The “Reggae Album” compiled here is admittedly patchy if we're reviewing it as a "proper" piece of work. There’s a certain rushed “will this do?” feel about a few of the tracks, and the constant repetition does cause the appeal of the weakest efforts to pall pretty quickly. For a few listens, though, the concept is intriguing, and you’re forced to realize that Channel Four would probably be the only station to use this sort of material on their testcard.
You can have much more fun on the KPM website by typing in searches on their database for words like “moog” or “sixties”, and call up a whole host of treasures. To actually download the material you’re required to register as somebody working for the media, but anyone with a reasonable knowledge of how the Temporary Internet Files folder works on their computer will probably be able to keep hold of the MP3s very easily (*coughs* - it’s not illegal or your fault if somebody else put them there, is it?)

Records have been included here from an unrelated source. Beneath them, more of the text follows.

Relaxed structures: P-4m2 InGaP2(112) [zincblende (110)] on I-42d CuGaSe2(110)

2 cells of InGaP2(112) on 2 of CuGaSe2(110), with [11-1] along [1-10]; the film is strained by −1.4% and −2.0% in the plane and +1.3% along its normal. The learned potential PET-MAD placed the film on the substrate, for up to three pairs of terminations. DFT then relaxed up to 6 Å on each side of the interface, with the rest of the substrate held and the rest of the film rigid, and the same atoms of each slab alone.

The interface (24 Cu, 46 Ga, 22 In, 44 P and 48 Se atoms), relaxed in r2SCAN+rVV10:
184
Lattice="4.6083 6.4309 0 -8.9742 6.4309 0 0 0 60.48" pbc="T T F"
Se -3.401 2.473 7.892
Se -5.584 8.904 7.892
Se -7.938 5.701 8.234
Se -1.146 5.7 8.234
Cu -1.494 3.41 8.838
Ga -5.898 6.819 8.812
Ga 0.893 6.819 8.812
Cu -3.676 9.841 8.838
Cu -6.474 9.459 10.034
Cu 0.317 9.459 10.034
Se 0.098 2.423 10.247
Se -4.485 5.522 10.242
Se 2.306 5.522 10.242
Ga -2.25 6.434 10.231
Ga 4.541 6.435 10.231
Se -2.085 8.853 10.247
Ga -1.067 3.226 12.202
Se -7.863 5.647 12.222
Se -1.071 5.647 12.222
Cu -5.586 6.423 12.187
Cu 1.205 6.423 12.187
Se -5.537 8.832 12.178
Se 1.254 8.832 12.178
Ga -3.25 9.657 12.202
Cu 0 0 14.181
Se 0.021 2.399 14.196
Ga -4.487 3.215 14.181
Ga 2.304 3.215 14.181
Se -4.448 5.639 14.165
Se 2.343 5.639 14.165
Cu -2.183 6.431 14.181
Se -2.161 8.83 14.196
Se -1.07 5.615 16.143
Se -3.253 12.045 16.143
Se -3.356 2.424 16.174
Cu -1.091 3.215 16.159
Ga -5.579 6.431 16.159
Ga 1.213 6.431 16.159
Se -5.539 8.855 16.174
Cu -3.274 9.646 16.159
Ga 0 0 18.137
Se 0.039 2.424 18.121
Cu -4.487 3.215 18.137
Cu 2.304 3.215 18.137
Ga -2.183 6.431 18.137
Se -2.144 8.855 18.121
Se -4.466 5.615 18.152
Se 2.326 5.615 18.152
Ga -1.091 3.215 20.114
Se -7.843 5.639 20.13
Se -1.052 5.639 20.13
Cu -5.579 6.431 20.114
Cu 1.213 6.431 20.114
Se -5.557 8.83 20.099
Se 1.234 8.83 20.099
Ga -3.274 9.646 20.114
Cu 0 0 22.092
Se 0.021 2.399 22.108
Ga -4.487 3.215 22.092
Ga 2.304 3.215 22.092
Se -4.448 5.639 22.077
Se 2.343 5.639 22.077
Cu -2.183 6.431 22.092
Se -2.161 8.83 22.108
Se -3.356 2.424 24.085
Cu -1.091 3.215 24.07
Se -1.07 5.615 24.055
Ga -5.579 6.431 24.07
Ga 1.213 6.431 24.07
Se -5.539 8.855 24.085
Cu -3.274 9.646 24.07
Se -3.253 12.045 24.055
Se 0.039 2.426 26.025
Ga -2.194 6.429 26.037
Ga 4.604 6.429 26.045
Se -2.133 8.858 26.039
Cu -6.672 9.641 26.05
Cu -4.475 3.215 26.064
Se -4.472 5.61 26.054
Se 2.328 5.602 26.052
Ga -1.111 3.233 27.999
Se -7.851 5.648 28.044
Se -1.057 5.652 28.022
Cu -5.591 6.431 28.009
Cu 1.198 6.417 27.991
Se -5.564 8.831 28.015
Se 1.231 8.805 28.029
Ga -3.303 9.669 27.998
Se 0.145 2.303 29.901
Se -4.376 5.591 29.887
Se 2.297 5.686 29.974
Se -2.156 8.833 30.006
Ga -4.424 3.208 30.07
Cu -2.117 6.4 30.072
Ga -6.546 9.722 30.062
Cu -4.375 12.737 30.085
P -1.001 5.698 31.846
P -5.436 8.844 31.922
In -5.647 6.331 32.042
P 1.146 8.773 32.018
P -3.415 12.069 31.959
In -1.109 3.243 32.07
Ga 1.185 6.394 32.069
Ga -3.276 9.768 32.105
P 2.409 5.664 33.946
P -2.09 8.863 33.929
In -2.121 6.347 33.977
In -6.657 9.596 34.017
Ga 0.13 9.624 34.02
Ga -4.318 12.794 34.001
P -0.026 2.285 34.12
P -4.492 5.537 34.124
P -3.327 2.421 35.95
P -7.806 5.637 35.964
Ga -1.09 3.157 36.057
P -1.129 5.509 36.142
In 1.224 6.349 36.057
Ga -5.574 6.367 36.06
P -5.609 8.722 36.137
In -3.253 9.569 36.054
P 0.057 2.408 37.995
P -4.43 5.623 37.995
Ga -2.19 6.347 38.083
Ga -6.677 9.563 38.083
In 0.132 9.556 38.088
In -4.355 12.771 38.088
P 2.271 5.485 38.175
P -2.216 8.7 38.175
P -1.05 5.602 40.026
P -5.537 8.817 40.026
In -1.095 3.104 40.119
In -5.583 6.319 40.119
Ga 1.19 6.326 40.114
Ga -3.297 9.542 40.114
P 1.164 8.68 40.207
P -3.323 11.895 40.207
P 2.331 5.581 42.057
P -2.156 8.796 42.057
Ga 0.084 9.521 42.145
Ga -4.403 12.736 42.145
P -0.064 2.228 42.238
P -4.551 5.443 42.238
In -2.202 6.298 42.15
In -6.689 9.514 42.15
P 1.224 8.775 44.088
P -3.263 11.991 44.088
Ga -1.144 3.069 44.176
Ga -5.631 6.284 44.176
In 1.179 6.277 44.181
In -3.309 9.493 44.181
P -1.17 5.422 44.269
P -5.657 8.637 44.269
P -0.004 2.324 46.119
P -4.491 5.539 46.119
Ga -2.25 6.263 46.207
Ga -6.737 9.479 46.207
In 0.072 9.472 46.212
In -4.415 12.687 46.212
P 2.211 5.401 46.3
P -2.277 8.617 46.3
In -1.159 3.05 48.211
P -1.141 5.55 48.178
In -5.646 6.265 48.211
Ga 1.111 6.253 48.211
P -5.628 8.766 48.178
Ga -3.376 9.469 48.211
P 1.101 8.612 48.342
P -3.386 11.828 48.342
P 2.284 5.504 50.146
P -2.203 8.719 50.146
P -0.132 2.158 50.34
P -4.619 5.374 50.34
Ga 0.026 9.451 50.311
Ga -4.461 12.666 50.311
In -2.258 6.22 50.384
In -6.745 9.436 50.384
Ga -1.542 3.213 51.862
Ga -6.03 6.429 51.862
In 0.843 6.467 51.925
In -3.644 9.682 51.925
P 0.958 8.898 52.439
P -3.529 12.113 52.439
P -1.288 5.383 52.61
P -5.775 8.598 52.61

The strained slab of P-4m2 InGaP2(112) [zincblende (110)] alone (22 Ga, 22 In and 44 P atoms), relaxed in r2SCAN+rVV10:
88
Lattice="4.6083 6.4309 0 -8.9742 6.4309 0 0 0 34.56" pbc="T T F"
P -1.032 5.729 6.805
P -5.519 8.945 6.805
P 0.943 8.892 6.98
P -3.545 12.108 6.98
In -1.398 3.359 7.478
In -5.885 6.575 7.478
Ga 0.931 6.659 7.578
Ga -3.556 9.875 7.579
In -2.146 6.37 9.02
In -6.633 9.585 9.02
P 2.39 5.665 9.093
P -2.097 8.88 9.093
Ga 0.147 9.606 9.108
Ga -4.34 12.821 9.108
P -0.015 2.308 9.268
P -4.502 5.524 9.268
P -3.332 2.431 11.085
P -7.819 5.646 11.085
Ga -1.095 3.174 11.209
P -1.161 5.532 11.235
Ga -5.582 6.39 11.209
In 1.202 6.357 11.216
P -5.648 8.748 11.235
In -3.285 9.573 11.216
P 0.054 2.412 13.128
P -4.433 5.628 13.128
Ga -2.192 6.352 13.216
Ga -6.679 9.568 13.216
In 0.13 9.56 13.221
In -4.357 12.776 13.221
P 2.268 5.49 13.309
P -2.219 8.705 13.309
P -1.052 5.607 15.159
Ga 1.188 6.331 15.247
P -5.539 8.822 15.159
Ga -3.299 9.546 15.247
In -1.098 3.108 15.252
In -5.585 6.324 15.252
P 1.162 8.684 15.34
P -3.325 11.9 15.34
P 2.329 5.586 17.19
P -2.159 8.801 17.19
In -2.204 6.303 17.283
In -6.691 9.518 17.283
Ga 0.082 9.525 17.278
Ga -4.405 12.741 17.278
P -0.066 2.232 17.371
P -4.553 5.448 17.371
P 1.222 8.78 19.221
P -3.265 11.995 19.221
Ga -1.146 3.074 19.309
Ga -5.633 6.289 19.309
In 1.176 6.282 19.315
In -3.311 9.497 19.315
P -1.172 5.427 19.402
P -5.659 8.642 19.402
P -0.006 2.328 21.253
P -4.493 5.544 21.253
Ga -2.252 6.268 21.341
Ga -6.739 9.483 21.341
In 0.07 9.476 21.346
In -4.417 12.692 21.346
P 2.208 5.406 21.433
P -2.279 8.621 21.433
In -1.161 3.055 23.344
P -1.143 5.555 23.311
In -5.648 6.27 23.344
Ga 1.109 6.258 23.344
P -5.63 8.77 23.311
Ga -3.378 9.473 23.344
P 1.099 8.617 23.475
P -3.388 11.832 23.475
P 2.281 5.508 25.28
P -2.206 8.724 25.28
Ga 0.024 9.456 25.444
Ga -4.463 12.671 25.444
P -0.134 2.163 25.473
P -4.621 5.379 25.473
In -2.261 6.225 25.517
In -6.748 9.441 25.517
Ga -1.545 3.218 26.995
Ga -6.032 6.434 26.995
In 0.841 6.472 27.058
In -3.646 9.687 27.058
P 0.956 8.902 27.572
P -3.532 12.118 27.572
P -1.29 5.387 27.743
P -5.777 8.603 27.743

As for Bob Morgan, he’s by no means an anonymous session muso, either, contrary to what my Dad believed. Further research on his work shows that he regularly works with Ken Campbell on his theatre productions, though sadly didn’t seem to be actively working with him on the “Illuminatus!” production at the same time Bill Drummond was, which buggers up a neat link to our last entry completely, but does at least put him in some pretty fine creative company.